Tuesday, 28 June 2016

imagery - Geographically Semi-accurately georeferencing image with limited information




It is possible to semi-accurately georeference an image given only the following information?


I'd like to do this programmatically.



  • Center point of terrain, Lat/Lng (WGS84)

  • Pitch of camera

  • FOV

  • Altitude


My intuition says there's not enough reference points, but I hope I'm wrong.

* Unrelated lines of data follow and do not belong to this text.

DFT results

crystal	space group	method	remark	result
TaSn2YN4	P3m1	r2SCAN+rVV10	the magnetic order is undecided	net magnetization 0.04 μB/atom
CuRh2O3	P3m1	r2SCAN+U	-	ΔHf -0.62 eV atom⁻¹
Ag2HfO3	P63	DFT-r2SCAN	-	net magnetization 0.00 μB/atom
(01-12) Ni13Li11O32 surface	R32	DFT-r2SCAN	-	surface energy 1.55 J/m^2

Calculated properties

Task: estimate the PBE result for W replacing Ta (WTa) in Pb2AlTaO6 in P4/mmm (1 in every 4 substituted) (remark: doubtful: the moment doesn't fit the electron count, so bands are partly filled on this k-mesh).
Answer: net spin magnetization integrated over the cell 0.777 μ_B and largest atomic spin magnetic moment 0.415 μ_B

Q: What does PBEsol give for ordered CuIn0.5Al0.5O2 in P-3m1?
A: The G_Hill is 49.17 GPa, the aggregate Young's modulus Y (VRH) is 133.1 GPa, the C11 is 199.6 GPa, the C12 is 85.96 GPa and the C13 is 112.0 GPa.

Q: What does PBEsol give for a (001)-oriented Li2AgSn2 surface in I4_1/amd (slab thickness = 19.8 Å)?
A: The E_vac − E_F is 3.96 eV.

Q: What does rev-vdW-DF2 give for the neutral Mo self-interstitial (Mo_i) in MoReS2Se2 in P1 (vs. pure elements, 24 atoms/cell) (remark: doubtful: it includes the strain energy of another functional's geometry)?
A: The ΔE_f is 2.62 eV.

Task: estimate the PBE result for B4AlSb3As2 in Imm2.
Answer: density 5.267 g/cm³, mean nearest-neighbor separation 2.205 Å, cell length a 3.688 Å, b-axis lattice constant 18.84 Å, c-axis length 5.313 Å and average bond length from Sb to its 3 closest atoms 2.327 Å

Task: estimate the PET-OMat-S (machine-learned potential) result for Ta2TiVSe8 in C2/m.
Answer: elastic Debye temperature θ_D 306.6 K

Task: estimate the MACE-MPA-0 (machine-learned potential) result for a (100)-oriented AuCuSn8 surface in C222 (slab thickness = 10.0 Å).
Answer: specific surface energy 0.42 J m⁻²

Q: What does PBE give for PtNiAlAs in Pmn2_1?
A: The formation energy from the elements is -0.50 eV/atom.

Task: estimate the r2SCAN result for Ti2Se3 (space group P21/m).
Answer: formation energy -1.36 eV/atom

Q: What does r2SCAN give for ordered Ni3In0.5Al0.5 (space group #123)?
A: The electrons per atom (filled shells, Ni 3d) is 8.9, the band centre from the Fermi level (filled shells, Ni 3d) is -1.89 eV, the electrons per atom (filled shells, In 5s) is 1.3, the band centre from the Fermi level (filled shells, In 5s) is -6.67 eV, the electrons per atom (filled shells, In 5p) is 2.4 and the band centre from the Fermi level (filled shells, In 5p) is -4.11 eV.

Q: What does r2SCAN give for Au6 Ga2 Y1 (space group #12)?
A: The colour CIELAB (L*) is 85, the colour CIELAB (a*) is 0.00, the colour CIELAB (b*) is 5 and the colour CIELAB (C*) is 5.

Q: What does r2SCAN give for YPd2O4 (space group I41/a)?
A: The wavelength (dip in reflectance) is 650 nm and the reflectance (dip in reflectance) is 14 %.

{"formula": "P-doped amorphous SiO2 (PSG) with eight Si atoms for every P atom (simulation cell Si32P4O74)", "case": "reaction P=O + NH3 → P(NH2)-OH of one molecule with one P=O bond, at one 1.46 Å bond picked as typical, with the attacked P bonded to O at 1.46, O at 1.55, O at 1.57 and O at 1.58 Å, and the double bond's O to 1 P, in the product", "xc": "r2SCAN+rVV10", "remark": "the glass is a bond-switching model", "net Bader charge of the phosphorus atom under attack [e]": 3.72, "Bader charge on the O atom of the double bond [e]": -1.43, "partial charge (Bader) on the molecule's N [e]": -1.56, "transferred-H Bader charge [e]": 0.65}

* HF/NiAl(110) with mixed Al/Ni termination: RPBE//rev-vdW-DF2 (remark: the same calculation in rev-vdW-DF2 missed its lab check) adsorption energy E_ads (negative = bound) -0.01 eV
* PF₃ adsorbed on CO-precovered Ru(0001) with 5.7 CO per nm², supercell area of 1.59 nm²: RPBE//rev-vdW-DF2 (remark: the same calculation in rev-vdW-DF2 missed its lab check on clean surfaces) adsorption energy E_ads (negative = bound) -0.67 eV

If it's possible, can you provide any pointers to the math?




Answer



As BradHards said, you need to make many assumptions in order to locate your image. Furthermore, because of the geometry of your photo, you will have distortions even if you are in those ideal condition. So here are the expected characteristics :




  • Flat terrain




  • Low pitch and roll





  • Low field of view




The heading and the roll of your camera are required in addition to the pitch. For strongly oblique images, you need to orthorectify, but as you ask for a quick approximation, so I assume your roll and pitch can be neglected. However, you DO need the heading, otherwise you can't get the orientation of your image. If you have multiple successive images, maybe you can estimate the heading by looking at successive image centers, but this would make one more estimation. If you have only a few images, stop wasting your time with such approximation, and use GCP's on the ground.


You also need the mean elevation at the ground level, but this is quite easily accessible based on your coordinates and a free DEM like the SRTM.


You can guess the pixel size based on your field of view and the number of pixels in your image.


for georeferencing requires 6 parameters : pixel size in X and Y (equal if there is no pitch nor roll), rotations of the pixels (heading with respect to the north of your projection) and XY coordinates of one corner (lower right positive sizes in X and Y) that can be computed based on your central coordinates (again, without pitch and roll, the coordinates of the ground equal the coordinates of the plane, otherwise there is a shift equal to tan(pitch)*h in Y or tan(roll)*h in X where h is the distance between camera and ground : h = plane altitude - terrain elevation .


So now you need to estimate the AVERAGE pixel size (in the ideal conditions):


2 * tan(FOV/2)*h / (number of pixels)


As I said before, this will be very rough, use it only to get the footprint.